If as one hopes this is resolved by January 20th the Obama administration will have to be picking up the pieces and restoring America’s credibility in that region. And again this will require more than the pavlovian and irresponsible pro-Israel rants that are being heard from many quarters today. It will require a more sophisticated and thoughtful approach to what is pro-Israel and to securing Israel’s future in the region, as part of an articulation of American interests and a very different American approach. Everyone interested in re-stabilizing a region that is so important to American security and to restoring American leadership should be working to create maximum political space in which the new administration can act – not the opposite. Read members of Congress Donna Edwards, Lois Capps, Joe Sestak, Earl Blumenauer, Betty McCollum, and Keith Ellison for examples of how to be thoughtful on the issue and helpful to an Obama Administration that needs to calm the region as it seeks to withdraw from Iraq, reduce the appeal of Salafi jihadism and restore American standing.

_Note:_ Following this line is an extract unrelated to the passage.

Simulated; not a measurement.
{"material": "amorphous Si₆₈Y₁₈P₁₄ oxide", "family": "silicate glasses and oxynitrides", "design": {"base": "Si", "second": "P", "second_percent": 14, "third": "Y", "third_percent": 18, "fourth": null, "fourth_percent": 0, "nitrogen": 0}, "nominal_atomic_percent": {"O": 66.44, "P": 4.7, "Si": 22.82, "Y": 6.04}, "method": "One cell of this glass, which learned potentials quenched from the melt and DFT then relaxed. One cell's values scatter about the glass's. Springs kept the hot anions from pairing. So fast a quench leaves more disorder than a real glass has, and the composition may really crystallise or unmix. VASP then calculated the cells in r²SCAN+rVV10 at one k-point, without spin. A cell counts as relaxed if no force is over 0.15 eV/Å. A learned potential proposes how the ions follow a strain or a field, and directions in which it slides are pinned. That can leave one cell's modulus a fifth too high. The moduli are Voigt's averages, an upper bound. Neighbours are counted within 1.32 times the cation's usual distance to its three nearest anions, and their means are over the cations. The mean bond length averages each kind of bond's median. The formation energy is from the elements' crystals and molecules, whose runs had their own cutoff and k-meshes, with no correction. The electrons' responses are plain r²SCAN's. The spectrum is of independent electrons on a finer mesh, with the empty bands raised by HSE06's shift. Tauc's line is fitted where α is 30,000 to 200,000 per cm, and no gap is given where it ends well below the cells' lowest transitions. The index is at 633 nm, from ε∞ in a finite field, with that spectrum's dispersion.", "check_against_measurements": {"summary": "Against measurements on dense films and bulk glasses of oxides and oxynitrides, this method's mean error, and its root-mean-square error in a change, were: density 1% low and 5% (45 cases); Young's modulus 18% low and 21% (29 cases); index 1% high and 3% (34 cases); dielectric constant κ 3% low and 37% (76 cases); Tauc gap 13% low and 23% (31 cases, and 1 with no value). Over amorphous materials of all sorts, they were 1% high and 2% for 50 bond lengths, and 1% high and 13% for 53 coordination numbers. No formation energy or thermal conductivity was compared.", "properties": {"density": {"bar": "met", "least_change_taken_as_resolved": "12%"}, "Young's modulus": {"bar": "missed, with an error in a change of 21% (23% among films), against a bar of 11% and 64% for predicting no change", "least_change_taken_as_resolved": "26%"}, "refractive index": {"bar": "missed, with an error in a change of 4.1% among films, against a bar of 3.5% and 19% for predicting no change", "least_change_taken_as_resolved": "7%"}, "dielectric constant κ": {"bar": "missed, with an error in a change of 37% (45% among films), against a bar of 15% and 90% for predicting no change", "least_change_taken_as_resolved": "57%"}, "Tauc gap": {"bar": "missed, with an error in a change of 23%, against a bar of 9% and 39% for predicting no change", "least_change_taken_as_resolved": "26%"}, "mean bond length": {"bar": "missed, with an error in a change of 2.7% among films, against a bar of 2% and 22% for predicting no change", "least_change_taken_as_resolved": "4%"}, "mean coordination number": {"bar": "missed, with an error in a change of 13% (15% among films), against a bar of 10% and 69% for predicting no change", "least_change_taken_as_resolved": "17%"}}}, "atoms_in_the_cell": {"O": 66, "P": 5, "Si": 23, "Y": 5}, "density_g_per_cm3": 2.582, "youngs_modulus_gpa": 61.516, "mean_coordination": 4.242, "mean_bond_length_angstrom": 1.734, "formation_energy_ev_per_atom": -3.011, "bulk_modulus_gpa": 35.578, "shear_modulus_gpa": 25.382, "failures": [], "structure_from_the_learned_potential": {"cubic_cell_side_angstrom": 11.406, "positions_angstrom": {"O": [[11.142, 11.083, 0.412], [4.266, 11.095, 0.069], [4.065, 1.833, 9.858], [0.764, 4.735, 9.444], [7.882, 10.083, 9.175], [8.167, 2.959, 3.087], [0.741, 9.897, 9.616], [1.066, 6.436, 6.992], [8.668, 1.724, 0.805], [9.511, 6.069, 10.741], [10.67, 2.387, 2.386], [8.686, 8.001, 5.709], [10.328, 2.75, 8.486], [3.415, 3.731, 4.937], [7.947, 1.287, 8.713], [6.502, 8.579, 10.852], [5.661, 6.093, 9.647], [2.449, 10.991, 5.098], [1.386, 2.62, 3.874], [4.216, 9.087, 4.291], [4.87, 5.672, 3.847], [7.216, 1.263, 4.863], [7.233, 4.782, 11.078], [10.492, 6.942, 2.168], [4.327, 6.085, 1.108], [7.713, 10.71, 0.385], [4.562, 3.807, 0.122], [2.024, 10.378, 0.967], [1.083, 5.083, 4.786], [9.567, 5.522, 6.532], [1.96, 0.632, 7.367], [3.197, 4.155, 9.277], [2.317, 4.845, 0.22], [9.568, 10.331, 4.868], [10.852, 1.15, 4.742], [0.117, 9.318, 2.145], [4.954, 0.107, 5.099], [10.201, 0.303, 9.519], [3.741, 11.15, 2.757], [0.33, 10.489, 6.236], [6.224, 1.412, 11.246], [10.649, 7.363, 8.961], [2.652, 6.798, 9.803], [6.845, 11.089, 6.942], [1.792, 7.226, 2.043], [5.895, 3.674, 9.279], [7.855, 5.1, 8.677], [1.347, 3.212, 6.547], [4.104, 8.828, 1.342], [0.747, 0.276, 2.656], [3.483, 4.045, 2.332], [8.588, 8.532, 3.135], [2.157, 7.321, 4.901], [9.383, 4.216, 1.104], [9.715, 0.612, 6.978], [1.195, 1.14, 10.158], [5.621, 11.307, 9.189], [2.391, 9.528, 7.176], [5.593, 3.029, 3.613], [11.069, 7.119, 5.046], [0.162, 7.695, 11.392], [7.038, 9.949, 4.663], [6.705, 0.917, 2.335], [8.895, 6.054, 4.012], [8.022, 6.458, 1.535], [9.178, 8.69, 10.939]], "P": [[0.632, 10.629, 1.547], [1.048, 6.501, 5.47], [6.7, 5.003, 9.601], [3.66, 4.736, 0.99], [1.857, 10.792, 6.544]], "Si": [[1.802, 3.62, 5.107], [4.45, 3.38, 9.95], [9.219, 2.814, 1.869], [8.98, 7.017, 2.724], [2.153, 5.271, 9.991], [4.446, 4.164, 3.776], [0.381, 7.716, 1.612], [6.879, 2.062, 3.497], [0.209, 1.644, 3.436], [6.519, 11.296, 5.395], [5.028, 0.661, 10.462], [3.865, 10.61, 4.318], [9.566, 1.323, 8.442], [8.535, 5.395, 0.444], [0.22, 11.294, 10.173], [8.455, 9.191, 4.621], [7.786, 9.495, 10.692], [9.517, 6.611, 5.415], [10.443, 11.357, 5.728], [7.094, 11.313, 8.494], [3.636, 10.351, 1.361], [7.346, 0.796, 0.844], [10.219, 7.558, 10.491]], "Y": [[1.28, 8.161, 8.51], [3.627, 7.368, 3.239], [4.678, 7.62, 10.944], [10.121, 5.082, 8.472], [1.332, 2.514, 8.53]]}}, "structure_relaxed_by_dft": {"cubic_cell_side_angstrom": 11.395, "positions_angstrom": {"O": [[11.146, 11.074, 0.424], [4.29, 11.102, 0.101], [4.076, 1.822, 9.853], [0.732, 4.738, 9.446], [7.9, 10.052, 9.176], [8.205, 2.928, 3.116], [0.765, 9.876, 9.636], [1.029, 6.436, 6.965], [8.703, 1.721, 0.822], [9.504, 6.046, 10.727], [10.71, 2.395, 2.403], [8.698, 8.031, 5.665], [10.313, 2.738, 8.447], [3.457, 3.764, 4.925], [7.945, 1.265, 8.715], [6.489, 8.586, 10.864], [5.67, 6.086, 9.697], [2.408, 11.011, 5.109], [1.438, 2.59, 3.91], [4.162, 9.088, 4.309], [4.914, 5.692, 3.814], [7.186, 1.261, 4.881], [7.257, 4.709, 11.051], [10.45, 6.947, 2.133], [4.316, 6.099, 1.075], [7.735, 10.704, 0.391], [4.547, 3.808, 0.12], [2.038, 10.387, 0.984], [1.086, 5.065, 4.774], [9.553, 5.543, 6.503], [1.785, 0.621, 7.347], [3.176, 4.15, 9.278], [2.307, 4.843, 0.222], [9.514, 10.368, 4.782], [10.865, 1.158, 4.764], [0.137, 9.296, 2.136], [4.917, 0.106, 5.146], [10.225, 0.302, 9.502], [3.734, 11.164, 2.782], [0.282, 10.401, 6.175], [6.256, 1.423, 11.236], [10.616, 7.365, 8.94], [2.635, 6.79, 9.779], [6.835, 11.042, 6.946], [1.781, 7.182, 2.054], [5.877, 3.679, 9.256], [7.836, 5.113, 8.661], [1.436, 3.259, 6.579], [4.104, 8.828, 1.359], [0.74, 0.255, 2.677], [3.484, 4.075, 2.328], [8.535, 8.536, 3.087], [2.161, 7.297, 4.892], [9.391, 4.219, 1.138], [9.689, 0.564, 6.969], [1.223, 1.141, 10.178], [5.632, 11.275, 9.206], [2.362, 9.534, 7.171], [5.611, 3.037, 3.574], [11.062, 7.097, 4.989], [0.176, 7.665, 11.367], [6.992, 9.946, 4.644], [6.728, 0.911, 2.34], [8.856, 6.068, 3.984], [7.979, 6.442, 1.505], [9.174, 8.662, 10.96]], "P": [[0.644, 10.616, 1.556], [1.04, 6.488, 5.443], [6.695, 4.989, 9.598], [3.655, 4.748, 0.978], [1.781, 10.768, 6.527]], "Si": [[1.85, 3.628, 5.115], [4.438, 3.375, 9.936], [9.252, 2.808, 1.89], [8.939, 7.02, 2.685], [2.131, 5.265, 9.984], [4.481, 4.185, 3.754], [0.379, 7.691, 1.602], [6.891, 2.058, 3.502], [0.246, 1.639, 3.458], [6.488, 11.283, 5.408], [5.049, 0.668, 10.471], [3.828, 10.615, 4.342], [9.56, 1.3, 8.423], [8.53, 5.366, 0.439], [0.246, 11.283, 10.179], [8.417, 9.203, 4.57], [7.792, 9.478, 10.702], [9.502, 6.624, 5.377], [10.407, 11.329, 5.696], [7.099, 11.276, 8.497], [3.648, 10.358, 1.384], [7.374, 0.8, 0.849], [10.209, 7.536, 10.482]], "Y": [[1.26, 8.144, 8.493], [3.632, 7.366, 3.229], [4.657, 7.652, 10.914], [10.092, 5.083, 8.441], [1.283, 2.51, 8.534]]}}, "run_times": ["melt and quench on the learned potential PET-MAD-S 1.6 (with VASP's single points, to correct its pressure), 6 runs (98 to 104 atoms): 5,032 to 8,193 s each on 4 vCPUs (AMD EPYC).", "r²SCAN+rVV10 relaxation in VASP, 6 runs (98 to 104 atoms): 271 to 1,129 s each on 16 vCPUs (AMD EPYC, Intel Xeon).", "r²SCAN response to a field in VASP, 4 runs (98 to 104 atoms): 1,526 to 1,759 s each on 16 vCPUs (AMD EPYC).", "r²SCAN response to a field in VASP (again, by damped steps, as the Born charges had missed their sum rule) (98 atoms): 3,265 s on 16 vCPUs (AMD EPYC).", "r²SCAN+rVV10 force constants in VASP, 4 runs (98 to 104 atoms): 589 to 702 s each on 16 vCPUs (AMD EPYC).", "r²SCAN+rVV10 elastic constants in VASP, 6 runs (98 to 104 atoms): 838 to 2,369 s each on 16 vCPUs (AMD EPYC, Intel Xeon).", "HSE06 levels in VASP, 4 runs (98 to 104 atoms): 183 to 256 s each on 16 vCPUs (AMD EPYC).", "r²SCAN optical spectrum in VASP, 4 runs (98 to 104 atoms): 478 to 781 s each on 16 vCPUs (AMD EPYC, Intel Xeon)."]}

And one final thought at the end of a long post – this is so terrible for Israel, the anger it is generating in Palestinians and beyond for future generations, the immorality of this humanitarian crisis, the disaster of potentially getting stuck in Gaza and the fact that this will deliver neither peace nor security for a country that I adopted as my home and that I would dearly love to see enjoy better, much better days.